Christie Cleek ~ Cannibal


Christie Cleek (or -Cleek or of-the-Cleek), is a legendary Scottish cannibal, somewhat in the vein of the better-known Sawney Bean. According to folklore, his real name was Andrew Christie, a Perth butcher. During a severe famine in the mid-fourteenth century (Hector Boece records floods, morrain and plagues of ‘myce and ratonis’ throughout Scotland in 1340), Christie joined a group of scavengers in the foothills of the Grampians. When one of the party died of starvation, Christie put his skills to work on the corpse, and provided his companions with a ready meal. The group obviously developed a taste for human flesh as, under Christie’s leadership, they began to ambush travellers on the passes of the Grampians, feeding on their bodies and those of their horses. It is alleged that before attacking, Christie would haul his victims from their mounts with a hook on a rod: this implement was the ‘cleke’ (i.e., ‘crook’) from which he took his soubriquet. Thirty riders apparently died at Christie’s hands.
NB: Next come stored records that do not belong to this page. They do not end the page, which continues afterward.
{"formula": "clean Ru(0001) surface", "case": "surface Ru atom (bonded to 9 Ru, and to Si of the adsorbate; 0.1 Å above the adsorbate-free surface's top heavy atom; one of 2 alike) beside the adsorbed product of the step SiMe3* → SiMe2* + Me* (earlier: SiMe3(NMe2) dissociates at its bond to NMe2), θ = 0.99 nm⁻²", "xc": "r2SCAN ΔSCF on r2SCAN+rVV10 geometries", "remark": "its lab check passed, but had no case like this; the product may have lower forms", "core-level Ru 3d5/2 binding energy (from the Fermi level, calibrated to one measured line) [eV]": 279.55, "core-level Ru 3d5/2 binding-energy shift (relative to the substrate's own line) [eV]": -0.44, "initial-state part of the Ru 3d5/2 shift (relative to the substrate's own line) [eV]": -0.41, "final-state (screening) part of the Ru 3d5/2 shift (relative to the substrate's own line) [eV]": -0.03}
{"formula": "a-In-Zn-O (cation ratio In:Zn = 1:3)", "case": "in the absence of defects", "xc": "HSE06 ΔSCF on r2SCAN geometries", "remark": "such values missed their lab check; a learned potential made the glass", "change in the mean binding-energy difference O 1s less In 3d (relative to crystalline In2O3, mean over 4 quenched samples) [eV]": -0.02, "change in the mean binding-energy difference O 1s less In 3d (relative to crystalline In2O3, lowest of 4 quenched samples) [eV]": -0.04, "change in the mean binding-energy difference O 1s less In 3d (relative to crystalline In2O3, highest of 4 quenched samples) [eV]": 0.01, "scatter (1σ) of the change in the mean binding-energy difference O 1s less In 3d (over 4 quenched samples) [eV]": 0.02, "change in the mean binding-energy difference O 1s less Zn 2p (relative to crystalline ZnO, mean over 4 quenched samples) [eV]": -0.47, "change in the mean binding-energy difference O 1s less Zn 2p (relative to crystalline ZnO, lowest of 4 quenched samples) [eV]": -0.55}
{"formula": "clean Si0.5Ge0.5(001)-2×1", "case": "band of the Si-H stretch of SiH bonded to two Ge and Si (one mode per cell) at the reacting site after the step GeH4(g) → GeH3* + H* (at the two atoms of one dimer (bare Si and bare Si)), cell covering 2.5 square nanometres", "xc": "r2SCAN+rVV10", "remark": "not checked against measurements; this method's intensities are noisy on Si and Ge, and weak ones by twofold or more; the product may have lower forms", "infrared intensity (per cell, field normal to the surface) [km/mol]": 13}
{"formula": "Si(111) capped by a monolayer of Cl, one on each topmost Si", "case": "etch step F(g) → F (on its neighbour Si), with the surface's Si-Si parted (the first reaction of F• near the Si-Si back bond of (*Si)2SiCl2; once the site has reacted with 1 Cl2), simulation cell with a 1.15 nm² cross-section parallel to the surface", "xc": "RPBE//r2SCAN+rVV10", "remark": "r2SCAN+rVV10 missed its lab check on barriers; a barrierless path may exist; an adsorbed atom starts beneath the surface; another bond may react more easily; includes the strain of a crowded layer; its electronic state is in doubt; semilocal DFT tends to lower or remove radicals' barriers; the etchant has already bound at the start; the saddle may be that of another motion", "activation barrier (from the start of the path) [eV]": 0.43, "transition-state energy (relative to the separated reactants) [eV]": -2.03}
{"formula": "gas-phase dissociative electron attachment e⁻ + AlH2(nPr) → AlH2 + nPr⁻", "xc": "PBE0-D3(BJ)//ωB97X-D3(BJ)", "remark": "not checked against measurements", "thermochemical threshold energy at 0 K [eV]": 3.29}
{"formula": "gas-phase reaction Hf(CH3O)(MeCp)2(CH3) + cyclo[NHSiH2NHSiH2] → Hf(NHSiH2NHSiH2OCH3)(MeCp)2(CH3)", "case": "second reactant: a molecular model of a silazane ring of two Si; surface modeled: silicon nitride", "xc": "PW6B95-D3(BJ)//ωB97X-D3(BJ)", "remark": "not checked against measurements; a structure keeps a stray imaginary mode", "transition-state enthalpy at 298 K (relative to the separated reactants, singlet path, step 2 of 2) [kJ/mol]": -69.2}
{"formula": "zero-bias MIM junction of FE Hf0.5Zr0.5O2(001) (Pca2_1) with Mo(110) on both sides", "case": "single-domain ordered alloy 8 cation planes thick, atomically sharp interfaces, body-centered cubic molybdenum strained to the film, top contact with lanthanum replacing every outermost cation and 1/2 oxygen removed per replaced cation, polarization measured from cubic fluorite and directed away from that contact", "xc": "PBEsol on r2SCAN+rVV10 geometries", "remark": "not checked against measurements", "out-of-plane electric field in the film (negative if it opposes the polarization) [MV/cm]": -4.4}
{"formula": "clean C54-TiSi2(001) slab", "case": "surface Si atom (bonded to Si and 4 Ti, and to Si of the adsorbate; 0.2 Å above the adsorbate-free surface's top heavy atom) beside reacted SiMe3Cl (split into C3H9Si (on Si and Ti) and Cl (on Ti)), θ = 0.64 nm⁻²", "xc": "r2SCAN ΔSCF on r2SCAN+rVV10 geometries", "remark": "its lab check passed, but had no case like this; the thin slab distorts; the surface is metastable, as it has a lower form; other products may be lower", "core-level Si 2p3/2 binding energy (from the Fermi level, calibrated to one measured line) [eV]": 99.14, "core-level Si 2p3/2 binding-energy shift (relative to the substrate's own line) [eV]": 0.16, "initial-state part of the Si 2p3/2 shift (relative to the substrate's own line) [eV]": 0.21, "final-state (screening) part of the Si 2p3/2 shift (relative to the substrate's own line) [eV]": -0.05}
{"formula": "an extra H atom in amorphous W2N", "case": "mean over cells, most stable site half filled in equilibrium with ideal H2 gas", "xc": "RPBE on rescaled r2SCAN geometries", "remark": "not checked against measurements; the glass itself settled at a site, which makes this unsure; a learned potential made the glass", "log10 of the gas pressure in bar (25 °C)": 3.6, "log10 of the gas pressure in bar (100 °C)": 4.2, "log10 of the gas pressure in bar (400 °C)": 5.5}
{"formula": "Al(CH2CHCH2)(C2H5)* → Al(C2H5)* + CH2CHCH2* on Al/Ir-terminated IrAl(110)", "xc": "rev-vdW-DF2", "remark": "this method missed its lab check", "activation barrier from the adsorbed reactant [eV]": 0.27}
{"formula": "the gas-phase ion-pair formation e⁻ + As(OMe)3 → As(OMe)2⁺ + OCH3⁻ + e⁻", "xc": "B2GP-PLYP-D3(BJ)//ωB97X-D3(BJ)", "remark": "not checked against measurements", "thermochemical threshold energy at 0 K [eV]": 8.67}
{"formula": "atom of oxygen bound to the silicon-terminated (111) face of CoSi2 already covered with 5.4 SiCl units per square nanometer", "case": "1.12 nm² of surface per periodic cell", "xc": "RPBE//rev-vdW-DF2", "remark": "the same calculation in rev-vdW-DF2 missed its lab check on clean surfaces", "formation energy (against H2O(g) and H2(g)) [eV]": 0.26, "change in adsorption energy from the clean surface (positive if weaker) [eV]": 0.08}
{"formula": "solid Zn4(C4H10NO)3(OMe)(Me)4 (C4H10NO has SMILES CCN([O-])CC)", "case": "molecular crystal, space group R3, 1 formula unit per primitive cell", "xc": "rev-vdW-DF2", "remark": "this method missed its lab check on differences between like compounds; melting and decomposition are ignored; this method overstates metal-organics' vapor pressures, on average over tenfold; this functional's sublimation energies depend on the pseudopotentials", "log10 of the vapor pressure in Pa (25 °C)": -6.5, "log10 of the vapor pressure in Pa (150 °C)": 0.7, "log10 of the vapor pressure in Pa (200 °C)": 2.5, "log10 of the vapor pressure in Pa (250 °C)": 3.9, "sublimation temperature at a vapor pressure of 1 Torr [K]": 462}
{"formula": "gas-phase dissociation Ni(NMe2) → Ni + NMe2", "xc": "r2SCAN-D4//ωB97X-D3(BJ)", "remark": "not checked against measurements; the double hybrid and the other functionals disagree; an electronic state is unsure", "bond dissociation energy at 0 K [eV]": 2.35}
{"formula": "gaseous ReMe", "case": "name: methylrhenium", "xc": "ωB97M-V without VV10//ωB97X-D3(BJ)", "dipole moment [D]": 0.37}
{"formula": "a Si dangling bond (backed by three N) near the interface of Si3N4 on the polar faces of GaN", "case": "1.0 Å into the amorphous Si3N4 from interface 2, the N face, (000-1), of GaN against Si3N4, total charge 0, reaction: Si-H + H′2 → Si-H′ + HH′", "xc": "HSE06 + transition-state theory with a kT/h prefactor", "remark": "one path at one site in one model; not checked against measurements", "log10 of the zero-point-corrected forward rate per second (at 125 °C)": -9.3, "log10 of the zero-point-corrected forward rate per second (at 400 °C)": 0.0, "log10 of the zero-point-corrected reverse rate per second (at 125 °C)": -18.2, "log10 of the zero-point-corrected reverse rate per second (at 400 °C)": -5.3}
{"formula": "CCC* → C2* + C* on Si-terminated tetragonal WSi2(112)", "xc": "optB88-vdW//rev-vdW-DF2", "remark": "the same calculation in rev-vdW-DF2 missed its lab check; the surface itself rearranges", "activation barrier from the adsorbed reactant [eV]": 1.94}
{"formula": "the gas-phase dissociative electron attachment e⁻ + InMe(nPr) → InMe + nPr⁻", "xc": "CCSD(T)//ωB97X-D3(BJ)", "remark": "not checked against measurements", "thermochemical threshold energy at 0 K [eV]": 0.92}
{"formula": "gaseous [Sn(NEt2)2]2", "xc": "PBE0-D3(BJ)", "shortest Sn-N distance (centre to ligand) [Å]": 2.063, "longest Sn-N distance (centre to ligand) [Å]": 2.298, "intrinsic atomic orbital charge on the central Sn [e]": 0.67, "Bader charge on the central Sn [e]": 1.15, "distance between the two central atoms [Å]": 3.406}
{"formula": "Ge in place of one Ta atom 4.2 Å below the Si-terminated TaSi2(10-12) surface", "xc": "r2SCAN+rVV10 on rescaled rev-vdW-DF2 geometries", "remark": "the same calculation in rev-vdW-DF2 missed its lab check on pure metals", "substitution energy (Ge taken from solid Ge, Ta returned to solid Ta) [eV]": 4.80}
{"formula": "gaseous RhOF2", "case": "name: difluorooxorhodium", "xc": "PBE0-D3(BJ)//ωB97X-D3(BJ)", "remark": "not checked against measurements", "vertical ionization energy [eV]": 11.48, "vertical electron affinity [eV]": 2.40, "adiabatic electron affinity [eV]": 3.10}
{"formula": "graphite (0001)", "case": "one impact of a neutral 14 eV Ar atom, impact at 60° to the surface normal on a slab at 0 K, incoming line at perpendicular distances of 1.80 and 0.95 Å from two uppermost C atoms, depth positive below the highest host atom and negative above", "xc": "r2SCAN molecular dynamics", "remark": "one trajectory, not a mean", "kinetic energy of the slab (at 167.5 fs) [eV]": 2.33}
{"formula": "InGaZnO4 (amorphous, low density, 5.53 g/cm³)", "case": "Zn atom (neighbours O at 1.85, 1.97 and 2.02 Å; nearest metal Zn at 2.97 Å; 4.24 Å from the defect) at an O vacancy holding one H (charge 0; as H on metal; the missing O was bonded to 1 In and 2 Ga; nearest metals Ga at 1.7 Å, In at 2.3 Å, Ga at 2.5 Å, Ga at 3.5 Å and Zn at 3.6 Å)", "xc": "LAK on r2SCAN geometries", "remark": "a learned potential made the glass; it may ionize in a larger cell; this form is never the stable one in HSE06", "net s spin on the atom (in its PAW sphere) [electrons]": 0.025, "net p spin on the atom (in its PAW sphere) [electrons]": 0.032, "net d spin on the atom (in its PAW sphere) [electrons]": 0.013}
{"formula": "HfCl3* → HfCl2* + Cl* on Hf/N-terminated HfN(100)", "xc": "rev-vdW-DF2", "remark": "this method missed its lab check; the program warned about an electronic state", "activation barrier from the adsorbed reactant [eV]": 0.38}
{"formula": "α-quartz SiO2(10-10) with 7.6 vicinal silanols per nm²", "case": "etch step (*O)3Si(OH) + HF(g) + HF(g) → (*O)3SiF + HF(g) + H2O(g) (HF replacing OH, with a second HF as the proton's relay), computational cell spanning 1.31 nm² in the surface plane", "xc": "transition-state theory on rev-vdW-DF2//r2SCAN+rVV10", "remark": "r2SCAN+rVV10 missed its lab check on barriers; the products lie above the transition state", "log10 of the rate constant of crossing the barrier in s⁻¹ (from the adsorbed state, 25 °C)": -6.0, "log10 of the rate constant of crossing the barrier in s⁻¹ (from the adsorbed state, 250 °C)": 1.7, "log10 of the rate constant of crossing the barrier in s⁻¹ (from the adsorbed state, 600 °C)": 5.8}
{"formula": "gaseous SiF4(PH3)", "xc": "PBE0-D3(BJ)", "dipole moment [D]": 1.25, "HOMO energy [eV]": -8.09, "theoretical HOMO-LUMO gap [eV]": 7.62, "zero-point energy [kJ/mol]": 98.1, "standard entropy at 298 K [J/(mol K)]": 402, "harmonic wavenumber of the strongest infrared band [cm-1]": 1026}
{"formula": "clean W(110) surface", "case": "reaction HfCp(NMe2)3 → C11H22HfN3* + H* (by C-H scission; HfCp(NMe2)3 = (cyclopentadienyl)tris(dimethylamido)hafnium) at a full inhibitor layer of CF3COOH (bound by CF3COOH → C2OF3* + O* + ½ H2; 3.4 per nm²), 1.48 nm² periodic slab, gas held at 10 Pa", "xc": "transition-state theory on r2SCAN+rVV10", "remark": "not checked against measurements; with estimated vibrations", "log10 of the reaction probability per collision (250 °C)": 0.0}
{"formula": "gas-phase reaction CoCl2(OH2) → CoCl2 + H2O", "xc": "a collision-limit estimate on CCSD(T)//PBE0-D3(BJ)", "remark": "not checked against measurements", "log10 of an upper bound on the high-pressure rate constant in s⁻¹ (200 °C)": 8.2, "log10 of an upper bound on the high-pressure rate constant in s⁻¹ (300 °C)": 9.5, "log10 of an upper bound on the high-pressure rate constant in s⁻¹ (400 °C)": 10.4}
{"formula": "the 180° domain wall on (010) in polar orthorhombic (Pca21) HfO2", "case": "with the tetragonal pattern reversed and the polar layers in register, which is locally Pbca, at -3% biaxial strain across the polar axis", "xc": "HSE06 on r2SCAN+rVV10 geometries", "remark": "not checked against measurements", "theoretical band gap (of a single domain, on the supercell's k-mesh) [eV]": 6.05, "theoretical band gap (with the walls, on the supercell's k-mesh) [eV]": 6.00, "valence band edge relative to a single domain's [eV]": -0.02, "conduction band edge relative to a single domain's [eV]": -0.07}
{"formula": "wurtzite-phase AlN(0001) layer between two aluminum (110) contacts held at the same potential", "case": "t_FE = 8 cation layers, Al (fcc) strained to the FE, abrupt interfaces, single domain, P pointing toward higher layer numbers", "xc": "r2SCAN+rVV10", "remark": "not checked against measurements", "density of states at the Fermi level in cation plane 7 [per eV per cation]": 0.0058, "density of states at the Fermi level in cation plane 8 [per eV per cation]": 0.051}
{"formula": "layered hexagonal (held flat) GaN with Sc on 50% of the cation sites", "case": "clamped to the wurtzite phase's (0001) plane at +3% biaxial strain, one quasi-random Ga24Sc24N48 cell", "xc": "DFT (LDA)", "remark": "not checked against measurements", "energy relative to the wurtzite film [meV per formula unit]": 41.8}
{"formula": "gas-phase dissociative electron attachment e⁻ + HfEt(NMe2)2 → Hf(NMe2)2 + C2H5⁻", "xc": "ωB97M-V//ωB97X-D3(BJ)", "remark": "not checked against measurements", "thermochemical threshold energy at 0 K [eV]": 2.89}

Eventually the company were defeated by an armed force from Perth, except for Christie himself, who supposedly escaped and re-entered society under a new name. The earliest versions of this narrative are much less detailed, recording only Christie’s cannibalism and his methods of trapping prey. No mention is made of his accomplices or eventual fate.

Cheviot’s Proverbs (1896) mentions some folklore about the character:

“They resorted to cannibalism at the instigation of their leader, Andrew Christie, a Perth butcher. This monster lay in wait for passing horsemen, and dragged them from the saddle with a large iron hook fixed to a long pole, hence his nickname. It is said Christiecleek died many years after, a married man and prosperous merchant in Dumfries. For centuries the mere mention of the word Christiecleek was sufficient to silence the noisiest child.”